You don't need exercise variety - you just need to make the exercise harder

So to be clear exercise variety is great., and if variety helps you stick to a workout routine then even better. But you can get stronger and fitter doing the exact same exercises - you just need to make them harder.

What is progressive overload?

In order to get stronger, you need to increase your training stimulus (i.e, how hard you're working) over time. So, for example if you did 10 bodyweight squats every day you may initially get stronger than you were before starting this routine. But unless you made those squats harder over time you wouldn't continue getting stronger. In other words, your strength would plateau

Pilates Practice

So how do you create progressive overload or 'make things harder'

 

You need to train with an intensity slightly above what your body is typically used to. You can do this by:

 

Add some weight

If you don't have any weights at home just grab a few cans from the pantry or fill up a couple of water bottles.
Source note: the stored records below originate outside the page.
| crystal | symmetry | case | measured | theory | remark | result |
|---|---|---|---|---|---|---|
| CuPt-type Ga₀.₅In₀.₅As | - | (112̄0) face, 8.3 Å thick layer | - | optB88-vdW | - | electron affinity 4.2 eV |
| hexagonal La₂O₃ | - | (0001) face, 6.2 Å thick layer | - | PBE | - | ionization energy 5.6 eV |
| ordered Sn₀.₅Ge₀.₅O₂ | Cmmm, No. 65 | (010) face, 9.8 Å thick layer | - | SevenNet-0 (machine-learned potential) | - | surface energy 1.0 J/m2 |
| triclinic Mn₄Al₁₁ | - | Zn-for-Al substitution (site 3 of 6), 1 out of 22 | - | RPBE | - | net spin moment of the cell 3.012 μB; largest spin moment on one atom 1.451 μB |
| TeSe | P2, No. 3 | - | Se0.5Te0.5 (alloy, P3121): optical gap 0.75 eV (approximate, nominal composition, optical absorption) | HSE06 | - | calculated widest gap near the Fermi level 0.695 eV; calculated gap between filled and empty levels 0.695 eV |
| BaGe₃ | P6₃/mmc, No. 194 | (101̄1) face, 7.7 Å thick layer | - | PBE | - | work function 3.7 eV |
| Mo₂Co₂Ni | I4/mmm, No. 139 | - | - | r2SCAN | doubtful: it includes the strain energy of another functional's geometry | formation energy 0.2 eV/atom |
| LaOI | P4/nmm, No. 129 | - | band gap 4.82 eV (powder, diffuse reflectance) | HSE06@PBE | - | calculated smallest direct gap 5.167 eV |
| AlTaCSi | R3m, No. 160 | Ge-for-Si substitution, 1 out of 7 | - | SevenNet-l3i5 (machine-learned potential) | doubtful: it relaxed to a cell whose proportions differ from the given one's by over 8% | substitution energy 0.1 eV |
| ordered Zr₀.₅Ti₀.₅O₂ | Pc, No. 7 | (010) face, 14.8 Å thick layer | - | LDA | - | surface energy 1.4 J/m2 |
| Pt4GeSi3 | Pm | Co substituting for Pt (site 3 of 4), 1 in 16 | - | PET-OMat-S (machine-learned potential) | - | substitution energy 0.3 eV |
| cubic ZrN | - | (001) face, 9.1 Å thick layer | - | rev-vdW-DF2 | - | density of states within about 0.2 eV of the Fermi level 0.464 states/eV per atom |
| Sc₅N₄P | I4/m, No. 87 | (001) face, 4.8 Å thick layer | - | LDA | - | ionization energy 4.6 eV |
| ordered Sn₀.₅Si₀.₅O₂ | Cmmm, No. 65 | N-for-O substitution (4-fold site), 12.5% N-doped | - | SCAN | - | net spin moment of the cell 1 μB; largest spin moment on one atom 0.639 μB |
| PbSb2O6-type CaSb2O6 | P-31m | (11-20) surface, 5.3 Å film | - | PBE | - | ionization energy 7.2 eV |
| ordered Mg₀.₅Cd₀.₅S | P3m1, No. 156 | (112̄0) face, 6.1 Å thick layer | - | HSE06@PBE | - | ionization energy 6.9 eV |
| arsenopyrite FeAsS | - | (001) face, 8.0 Å thick layer | - | PBEsol | doubtful: it includes the strain energy of another functional's geometry | surface energy 1.3 J/m2 |
| ordered Al₀.₇₅Ga₀.₂₅Sb | P4̄3m, No. 215 | - | - | PBEsol | - | lattice constant a 6.155 Å; density 4.540 g/cm³; mean distance to the nearest neighbour 2.661 Å; mean distance from Sb to its 4 nearest neighbours 2.665 Å |
| PtNi₃Al₄ | P4/mmm, No. 123 | Ag-for-Ni substitution (site 2 of 2), 16.7% Ag-doped | - | PBE | - | lattice constant a 5.904 Å; lattice constant c 3.069 Å; mean distance from the doped site to its 8 nearest neighbours 2.609 Å; change in volume per atom 4.460 % |
| stishovite (SiO2) | P42/mnm | (110) surface, 9.0 Å film | SiO2 (amorphous): ionisation energy 9.4 eV | r2SCAN | - | ionization energy 8.1 eV |
| CoNi2Si6 | Immm | (100) surface, 3.8 Å film | - | vdW-DF-C09 | - | work function 4.6 eV |
| ScTi₃N₄ | R3̄m, No. 166 | - | - | PBE | - | bulk modulus 256 GPa |
| Al2AsSb | R3m | neutral Al vacancy (next to 1 As and 3 Sb), 28-atom cell | - | PBEsol+D3 | doubtful | net spin moment of the cell 0.141 μB; largest spin moment on one atom 0.021 μB |
| Al₂NP | R3m, No. 160 | neutral N-site vacancy, relative to the pure elements, supercell of 28 atoms | - | vdW-DF-C09 | doubtful: it includes the strain energy of another functional's geometry | formation energy 4.0 eV |
| AgCrZrSe₄ | P2/m, No. 10 | Co-for-Cr substitution, 1 out of 4 | - | PBE | - | lattice constant a 6.380 Å; lattice constant b 3.741 Å; lattice constant c 6.876 Å; mean distance from the doped site to its 6 nearest neighbours 2.490 Å; change in volume per atom -0.577 % |
| Y₂Ga₂AlInN₆ | P1, No. 1 | - | - | PBE | - | mean electron effective mass 0.35 m_e |
| SrAl₂Si₂ | P3̄m1, No. 164 | (101̄1) face, 13.1 Å thick layer | - | PBEsol | - | work function 4.2 eV |
| In₃GaSe₃S | - | Pb-for-In substitution (next to 1 In, 1 S and 2 Se) in a sheet, 8.33% Pb-doped | - | vdW-DF-cx | - | calculated widest gap near the Fermi level 0.911 eV; calculated gap between filled and empty levels 0.000 eV |
| PdTe₂ | P3̄m1, No. 164 | - | - | SCAN | - | density of states within about 0.4 eV of the Fermi level 0.462 states/eV per atom |
| sanmartinite (ZnWO₄) | - | (001) face, 5.0 Å thick layer | - | PBE | - | electron affinity 4.0 eV |
| delta-WN | P-6m2 | (11-20) surface, 11.4 Å film | WN (phase not stated): work function 5 eV (capacitor top electrode material) | PBEsol | - | work function 4.5 eV |
| NaLiNb2Br12 | Pc | - | - | r²SCAN+rVV10 | - | volume 29 Å³/atom |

You can always start by adding weight for just a couple of repetitions, and then drop the weight for the remainder of your set

 

Add an additional set.

You might not be able to do as many repetitions in this set as you did in the few prior and that's okay, just gradually build up to it.

 

Go slower!

You can slow the tempo down of the entire exercise or add a hold or a pulse at the end of each repetition

Go faster!

Try and finish the same number of repetitions in less time. Or take a shorter rest time between sets.

 

Go unilateral

Go for a single leg or single side option if it's available. 

Increase your range of motion

Squat or lunge a little deeper. Push a little further into your back bend... you get the idea.

 

Or use a combination of the above

 

Just remember if you're new to training or returning to training after a break you need to gradually build up your training intensity.